Preparation of zero-thermal-quenching tunable emission bismuth-containing phosphors through the topochemical design of ligand configuration

Abstract

Bismuth-doped luminescent materials have obtained widespread attention for solid state lighting and optical sensing due to their excellent luminescence properties and preparation in a non-reducing green environment. However, the luminescence tuning of Bi³⁺ is a huge challenge, restricting its application. In this work, we regulate the emission of Bi³⁺ through the topochemical design of the ligand configuration and means of excitation-driven. When the ratio of Nb⁵⁺/Ta⁵⁺ in the host is changed, the dissymmetry in the lattice configuration of the two cations (Nb⁵⁺/Ta⁵⁺) makes the crystal electron cloud expand, and the nephelauxetic effect increases the bond length between the activator (Bi³⁺) and ligand (O²⁻) in the host, thereby reducing the field splitting energy of Bi³⁺, and the blue shift of Bi³⁺ emission is realized. When Bi³⁺ replaces Y³⁺, Bi³⁺ and O²⁻ form an irregular twisted octahedron, and each Bi³⁺ with a different lattice configuration is a luminescent site. The emission peak of Bi³⁺ can be red-shifted from 419 nm to 473 nm and is excitation-driven. On the basis of the tunable luminescence characteristics of the phosphor, a white-emitting single-phase phosphor (YNb_0.2Ta_0.8O₄:Bi³⁺,Eu³⁺) with adjustable corrected color temperature (CCT) was prepared by building Bi³⁺-Eu³⁺energy transfer. Even more surprising is that Eu³⁺ appears at zero thermal-quenching, and the emission intensity increases with increasing temperature.

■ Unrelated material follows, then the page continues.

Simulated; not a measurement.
{"formula": "Y4SnPS2", "space_group": "P2/m", "property": "relaxed structure and formation energy", "method": {"name": "r²SCAN", "program": "dft", "known_error": "On compounds other than oxides and halides in our tests, it missed measured formation enthalpies by 0.06 eV per atom and volumes by 1.6% on average. Its competing phases and elements may have used any of our builds. Put on one zero, their energies agreed within 0.13 meV per atom in nine of ten, but about one magnetic run in fifty ended in another state."}, "notes": ["A learned potential took the relaxation's first steps, and DFT finished it. No distortion of lower symmetry was looked for, except any that an order of spins or orbitals brings, so the crystal may be unstable against one.", "The values with spin–orbit coupling rest on a further run, with no atom moved. All the others leave it out.", "The hull is built from a list of measured and predicted phases of these elements, in the same method. Most of those were relaxed by a learned potential and then loosely by DFT, which in a few left the potential's cell as it was.", "In our tests the cohesive energies of 22 transition metals missed by 0.4 eV per atom on average, and a compound carries its elements' errors in proportion.", "The states at the Fermi level are averaged over about 0.1 eV.", "A label such as Y1 counts that element's sites, in the structure's order.", "Our list of phases has no other structure of this formula, so none was compared."], "values": {"formation_energy_eV_per_atom": -1.79, "energy_above_hull_meV_per_atom": 76, "cohesive_energy_eV_per_atom": 5.42, "band_gap_eV": 0.0, "states_at_fermi_level_per_eV_per_atom": 0.29, "unenhanced_sommerfeld_coefficient_mJ_per_K2_per_mol_of_atoms": 0.68, "density_g_per_cm3": 4.93, "volume_Å3_per_atom": 23.96, "magnetic_order": "none", "formation_energy_with_spin_orbit_eV_per_atom": -1.792, "band_gap_with_spin_orbit_eV": 0.0, "states_at_fermi_level_with_spin_orbit_per_eV_per_atom": 0.29, "dimensions_of_bonding": 3, "is_polar": false, "nearest_neighbours_Å": {"Y–S": 2.82, "Y–P": 2.84, "Y–Sn": 2.94}, "neighbours": {"Y1": "3 S (1 at 2.84 and 2 at 2.92 Å), 2 P at 2.84 Å and 1 Sn at 2.94 Å", "Y2": "3 S (2 at 2.82 and 1 at 2.93 Å), 1 P at 2.85 Å and 2 Sn at 2.94 Å [YS₃P, with angles of 91, 92 and 177°]", "Sn": "6 Y at 2.94 Å [octahedron]", "P": "6 Y (4 at 2.84 and 2 at 2.85 Å)", "S1": "6 Y (4 at 2.92 and 2 at 2.93 Å)", "S2": "6 Y (4 at 2.82 and 2 at 2.84 Å)"}, "shortest_distances_of_other_pairs_Å": {"Y–Y": 3.91}, "lowest_mixture_of_other_formulas": [{"formula": "Y2PS", "space_group": "R-3m", "share_of_atoms": 0.409, "formation_energy_eV_per_atom": -2.142, "structure_is_from": "the Materials Project"}, {"formula": "Y5Sn3S", "space_group": "P6_3/mcm", "share_of_atoms": 0.307, "formation_energy_eV_per_atom": -1.273, "structure_is_by_analogy": true}, {"formula": "Y5PS5", "space_group": "C2/m", "share_of_atoms": 0.25, "formation_energy_eV_per_atom": -2.311, "structure_is_from": "Alexandria"}, {"formula": "YSn2", "space_group": "Cmcm", "share_of_atoms": 0.034, "formation_energy_eV_per_atom": -0.639, "structure_is_from": "the Materials Project"}], "energy_above_that_mixture_meV_per_atom": 76}, "structure": {"cell": {"a": 7.041, "b": 4.072, "c": 7.097, "beta": 109.6}, "sites": [["Y", "2m", 0.2477, 0, 0.7396], ["Y", "2n", 0.2572, 0.5, 0.2634], ["Sn", "1a", 0, 0, 0], ["P", "1f", 0, 0.5, 0.5], ["S", "1e", 0.5, 0.5, 0], ["S", "1g", 0.5, 0, 0.5]], "relaxed_in": "r²SCAN", "before_relaxation": {"source": "a calculated one from the Alexandria database", "space_group": "P2/m", "cell": {"a": 7.058, "b": 4.046, "c": 7.119, "beta": 109.39}, "sites": [["Y", "2m", 0.2486, 0, 0.7387], ["Y", "2n", 0.2601, 0.5, 0.2667], ["Sn", "1a", 0, 0, 0], ["P", "1f", 0, 0.5, 0.5], ["S", "1e", 0.5, 0.5, 0], ["S", "1g", 0.5, 0, 0.5]]}}, "notes_on_the_results": {"notes": ["Through its 2 P and 3 S, Y1 shares edges with 8 Y, and corners with 9 Y (Y–P/S–Y 92 to 180°). Through its 1 P and 3 S, Y2 shares edges with 5 Y, and corners with 10 Y (Y–S/P–Y 92 to 180°). That count leaves out Sn.", "The formation energy is relative to hcp Y (ferromagnetic in r²SCAN, unlike the real metal; the moments lower that metal by about 40 meV per Y atom), grey Sn, black P (measured enthalpies usually start from red P or else from white P, which lies higher) and orthorhombic S₈.", "No lower state came from starting with parallel spins."]}, "run_times": {"relaxation_and_ground_state": ["The learned potential PET-MAD, first guess at the structure, which DFT may not use (8 atoms): 15 s on 4 vCPUs (Intel Xeon).", "r²SCAN single point, 4 runs (8 atoms): from 11 s (168 k-points, light settings) to 19 s (168 k-points, spin-polarised, light settings) on 4 vCPUs (AMD EPYC), summing to 62 s.", "r²SCAN single point (8 atoms, 432 k-points): 8 s on 16 vCPUs (AMD EPYC).", "r²SCAN relaxation (8 atoms, 224 k-points, 6 steps): 11 s on 16 vCPUs (AMD EPYC).", "r²SCAN single point with band energies (8 atoms, 240 k-points, bands at 298 k-points): 13 s on 16 vCPUs (AMD EPYC).", "r²SCAN single point with density of states (8 atoms, 96 k-points, 768-point k-mesh for the density of states): 8 s on 16 vCPUs (AMD EPYC).", "r²SCAN+SOC single point with density of states (8 atoms, 96 k-points, 768-point k-mesh for the density of states): 23 s on 16 vCPUs (AMD EPYC).", "Together these used 22 vCPU-minutes."]}}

The emission intensity of Bi³⁺ can reach 62.3% at 423 K, and the phosphor can still emit warm-white light at a high temperature of 443 K. Furthermore, on the basis of the unique zero thermal quenching characteristics of Eu³⁺, a non-contact optical temperature sensing phosphor (YNb_0.8Ta_0.2O₄:Bi³⁺,Eu³⁺) was prepared. The material shows good temperature measurement performance in the temperature range of 303–523 K, and the relative sensitivity Sr reaches 1.80% K⁻¹. This topochemical design of ligand configuration provides a new perspective for the development of high-performance phosphors with tunable emission.